Mexico’s renewable energy sector has seen new investment plummet since nationalist López Obrador upended it by favouring state companies that produce dirtier energy.
Sheinbaum said she would keep López Obrador’s promise of 54 per cent of electricity generation being under state control, with the rest private with “clear rules”, emphasising that there was “room for everyone”.
Oscar Ocampo, the Coordinator for Energy at the Mexican Institute for Competitiveness, said the next government would face pressured public finances and a strained electricity grid, making more private investment necessary.

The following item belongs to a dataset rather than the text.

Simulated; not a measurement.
{"formula": "TiS3", "space_group": "P2_1/m", "property": "point defect", "of": {"defect": "O on S's site", "site": ["S", "2e", 0.7381, 0.25, 0.4498]}, "method": {"name": "HSE06 supercell at one k-point, with the atoms held where r²SCAN+rVV10 left them after a search in PBEsol, and corrected for its size", "program": "VASP 6.6.1, with our DFT code for the band gap and the permittivities, and pydefect 0.10.1 for the correction", "known_error": "This sort of defect wasn't checked systematically, but donors' levels deeper than 0.1 eV were 0.3 eV from measured ones on average, and anion vacancies' 0.5 eV."}, "notes": ["VASP then ran HSE06 on one of the defect's structures and on the perfect cell, with the atoms held. Those are the states that were stable in r²SCAN or might become so, and the hybrid hasn't tested any other charge. The valence-band top is the perfect cell's highest level, moved by r²SCAN's step from its k-point to the true top, and the gap of 1.1 eV is HSE06's by our DFT code.", "An electron that might trap itself beside it wasn't sought. Only the nearest neighbours are listed, so longer bonds may be left out."], "caution": "Some of these results are doubtful; see the notes after them.", "structure": {"cell": {"a": 4.996, "b": 3.403, "c": 8.818, "beta": 97.44}, "sites": [["Ti", "2e", 0.2155, 0.25, 0.3476], ["S", "2e", 0.0293, 0.25, 0.822], ["S", "2e", 0.6227, 0.25, 0.8254], ["S", "2e", 0.7381, 0.25, 0.4498]], "relaxed_in": "r²SCAN+rVV10", "starting_structure": "a measured one from the Crystallography Open Database"}, "values": {"host_band_gap_eV": 1.09, "stable_charges": [0], "transition_levels": []}, "ground_state": {"method": "r²SCAN+rVV10", "program": "our DFT code", "energy_above_hull_meV_per_atom": 0, "magnetic_order": "none"}, "notes_on_the_results": {"notes": ["Charges from +2 to −2 were calculated, in a supercell of 48 atoms whose images lie 9.6 Å apart. There, at one mean-value k-point, away from Γ, VASP relaxed 17 defect structures with PBEsol, and then, with r²SCAN+rVV10, the best at each charge that the defect held. A relaxation stops, often at its first step in the second functional, once it is predicted to gain under 4 meV more in the first or 8 meV in the second, and that gain is counted. One that runs out of steps may have up to 50 meV left. The size correction (after Kumagai and Oba) uses a static permittivity of 7 to 21 by axis, from our DFT code's perturbation theory with r²SCAN. That functional gives this crystal a direct gap of only 0.52 eV, so the permittivity is a rough one, from a coarse k-mesh that avoids the points of high symmetry. Of three sites it is on the one that is lowest at a charge of 0, by 0.07 and 0.09 eV in PBEsol. Its other charges were started only there, and on another site its levels may differ.", "The defect is neutral at every Fermi level, with no level found in the gap. No positive state was found to be stable in the gap. No negative state was found to be stable in the gap.", "Counting from the valence-band top, the study from r²SCAN+rVV10's energies, in the same gap, has no level in the gap.", "At a charge of 0, it has 3 Ti at 1.97 to 2.37 Å, where S had 4 Ti at 2.46 to 2.66 Å, and lies 0.6 Å off the site.", "The remaining notes are on the crystal's structure and ground state.", "Learned potentials relaxed some other structures of this formula and put them higher, and DFT didn't calculate them, so one may still be lower.", "In r²SCAN+rVV10, a gap as narrow as this crystal's is often half the real one, or less."]}, "run_times": {"this_property": ["Our DFT code, r²SCAN single point, 2 runs (8 atoms): 4 s (72 k-points) and 7 s (288 k-points) on 4 vCPUs.", "Our DFT code, r²SCAN single point with band energies, 4 runs (8 atoms, 150 k-points): from 5 s (bands at 4 k-points) to 11 s (bands at 244 k-points) on 4 vCPUs, summing to 31 s.", "Our DFT code, HSE06 single point with band energies (8 atoms, 120 k-points, bands at 2 k-points): 48 s on 16 vCPUs (AMD EPYC).", "Our DFT code, r²SCAN DFPT permittivity and Born charges with their ground state (8 atoms, 70 k-points): 3.3 min on 4 vCPUs (Intel Xeon 6975P-C).", "Our DFT code, r²SCAN DFPT Γ-point phonons with their ground state (8 atoms, 70 k-points): 9.9 min on 4 vCPUs (Intel Xeon 6975P-C).", "pydefect, finite-size charge corrections, 14 runs: 2 to 3 s each on 4 vCPUs (AMD EPYC), summing to 32 s.", "Its runs, timed or not, include those on the perfect crystal, and the semilocal search for the defect's structures."]}}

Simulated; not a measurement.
{"formula": "HfFeAs", "space_group": "Pnma", "property": "orbital make-up of the electronic states", "method": {"name": "r²SCAN, with Löwdin's projections of the states", "program": "our DFT code", "known_error": "In our tests on 61 crystals, our DFT code and VASP agreed within 0.05 eV on a centre and 1 point on a share nine times in ten, but another choice of orbitals often changes a share by 10 to 60% of itself, and typically moves a centre by 0.1 eV, or by 0.3 for an early metal's d and 0.7 for a metal's p."}, "notes": ["Our DFT code projects the states on free atoms' orbitals, made orthogonal by Löwdin's method, and our own script averages over energy, so counts and shares are approximate.", "A shell's centre is the mean energy of the middle 80% of its filled states, over all its element's atoms, and its marks are the means around their 10% and 90% points. Its count includes its share of the bonds, so a formally empty shell has one too.", "Energies are from the Fermi level, and states are counted down to −12 eV, or −17 for Hf 5d, As 4s and As 4p. A shell may have gaps between its marks, so its centre is a mean and needn't be a level. Weight in a distant band can pull a mark far out, and the centre too.", "Densities of states are of both spins, and are converged to about 5%, except beside narrow peaks and in dips. Those at the Fermi level are averaged over about 0.1 eV, so beside a steep edge they take in its tail.", "The rest of the states lies in shells that aren't named, such as most elements' outer s, or in no orbital, as between the atoms. Most metals' empty p shells aren't projected on, so their neighbours' counts and shares take in part of that weight.", "These states are calculated without spin–orbit coupling, which would split Hf 5d.", "The remaining notes are on the crystal's structure and ground state.", "r²SCAN puts the magnetic metals Cr, Fe and Co too low in energy beside many of their compounds, so one that has been made can seem unstable, most of all where that element is among its competing phases.", "r²SCAN can give a metal moments that are too large, or that the real one lacks, and can choose the wrong order."], "structure": {"cell": {"a": 6.539, "b": 3.659, "c": 7.776}, "sites": [["Hf", "4c", 0.0383, 0.25, 0.17], ["Fe", "4c", 0.1308, 0.25, 0.5622], ["As", "4c", 0.2618, 0.25, 0.8695]], "relaxed_in": "r²SCAN", "starting_structure": "a calculated one from the Materials Project"}, "values": {"filled_shells": {"Hf 5d": {"electrons_per_atom": 3.4, "centre_eV": -3.13, "lower_mark_eV": -8.6, "upper_mark_eV": -0.6}, "Fe 3d": {"electrons_per_atom": 6.8, "centre_eV": -2.81, "lower_mark_eV": -4.9, "upper_mark_eV": -0.9}, "As 4s": {"electrons_per_atom": 1.4, "centre_eV": -12.96, "lower_mark_eV": -13.7, "upper_mark_eV": -10.1}, "As 4p": {"electrons_per_atom": 3.8, "centre_eV": -5.18, "lower_mark_eV": -7.1, "upper_mark_eV": -2.6}}, "states_at_the_fermi_level_per_eV_per_atom": 0.39, "mean_states_per_eV_per_atom_in_ranges_from_the_fermi_level": {"−1.5 to 0 eV": 0.54, "−0.3 to 0 eV": 0.5, "0 to 0.3 eV": 0.41, "0 to 1.5 eV": 0.7}, "shares_at_the_fermi_level_percent": {"Fe 3d": 52, "Hf 5d": 36, "As 4p": 5, "As 4s": 1, "the rest": 6}, "states_at_the_fermi_level_per_eV_per_atom_of_its_element": {"Hf 5d": 0.43, "Fe 3d": 0.61, "As 4s": 0.009, "As 4p": 0.063}}, "ground_state": {"method": "r²SCAN", "program": "our DFT code", "energy_above_hull_meV_per_atom": 103, "magnetic_order": "antiferromagnetic"}, "notes_on_the_results": {"notes": ["Within 1.5 eV of the Fermi level the density of states, per eV and atom and averaged over about 0.1 eV, is highest (0.96) at +0.95 eV. Within 1.5 eV of the Fermi level it is lowest (0.32) at −0.85 eV.", "The remaining notes are on the crystal's structure and ground state.", "Another structure of this formula, one built by analogy with a form of HfRuAs, in space group P-62m, lies 21 meV per atom below the crystal."]}, "run_times": {"this_property": ["Our DFT code, r²SCAN single point with density of states (12 atoms, 300 k-points, 1,620-point k-mesh for the density of states, spin-polarised): 2.4 min on 16 vCPUs (AMD EPYC)."]}}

“Beyond party colours, there is only one reality and the next government will have to adapt to that,” he said. “The challenge is political, not economic. The appetite to invest is there . . . they will have to find a political narrative to make it viable.”
Global investors believe Mexico, a middle-income country of almost 130mn people, has a huge, temporary opportunity to capture investment from companies relocating production out of China and closer to the US as they see greater supply chain risks surrounding the Asian country.
Overall foreign direct investment edged up to $35bn last year, ranking Mexico 11th globally, and electric-car maker Tesla pledged to build a much-hyped new factory there. But economists say the president’s decisions are hurting the country’s ability to capitalise on the trend.
Sheinbaum said she was open to talking with investors about their concerns, but was also critical of Mexico’s original free trade agreement with the US and Canada, signed in the early 1990s and updated in 2020.
“Though it had its virtues, it was based on cheap labour that generated a lot of problems in Mexico. This new process of industrialisation has to be accompanied by wellbeing,” she said, referring to adequate housing, water and public services at new sites. “Where are the workers that work at Tesla going to live?”
Sheinbaum has a 10-point lead for the Morena nomination over her nearest rival, former foreign minister Marcelo Ebrard, according to a poll by Parametria, which also shows Morena’s alliance far ahead of the opposition.
López Obrador enjoys approval ratings of about 60 per cent, and voters in the president’s home state of Tabasco, where a new $17bn oil refinery and part of a $20bn mega tourist train are under way, are clear that they want the current projects and social programmes to continue.
“Compared to all the other governments we’ve had [this one has] been excellent,” said Cornelio Leyva, a 36-year-old oil industry worker. “Whoever the person is, as long as they are with Morena they will follow the line set by the president.”
However, even López Obrador’s supporters have complaints about security.
Homicides are falling from their 2018-2020 peak, but the president’s term is already the deadliest ever for Mexico. In recent weeks different groups have kidnapped public officials in two states, burnt down a market with workers inside, and blown up a police car with a landmine.
Sheinbaum, who was praised for her security strategy in Mexico City, said that at the federal level there should be more co-ordination between the National Guard state police, prosecutors and the judiciary, and a focus on sound investigations.
“If you don’t have a scheme that allows you to build a justice system, you won’t have quick results,” she said. “Technology per se is not the solution. It’s an instrument, a mechanism for intelligence, investigation and justice.”
In Macuspana, Claudia Bastar, a 59-year-old retired teacher at Sheinbaum’s rally, said she was excited about the prospect of a female president, but was clear that her choice was based on the president’s trust.
“We’re loyal to el pejejito,” she said, referring to López Obrador’s nickname after a local species of fish. “If Claudia is with Morena, our absolute vote is for Claudia.”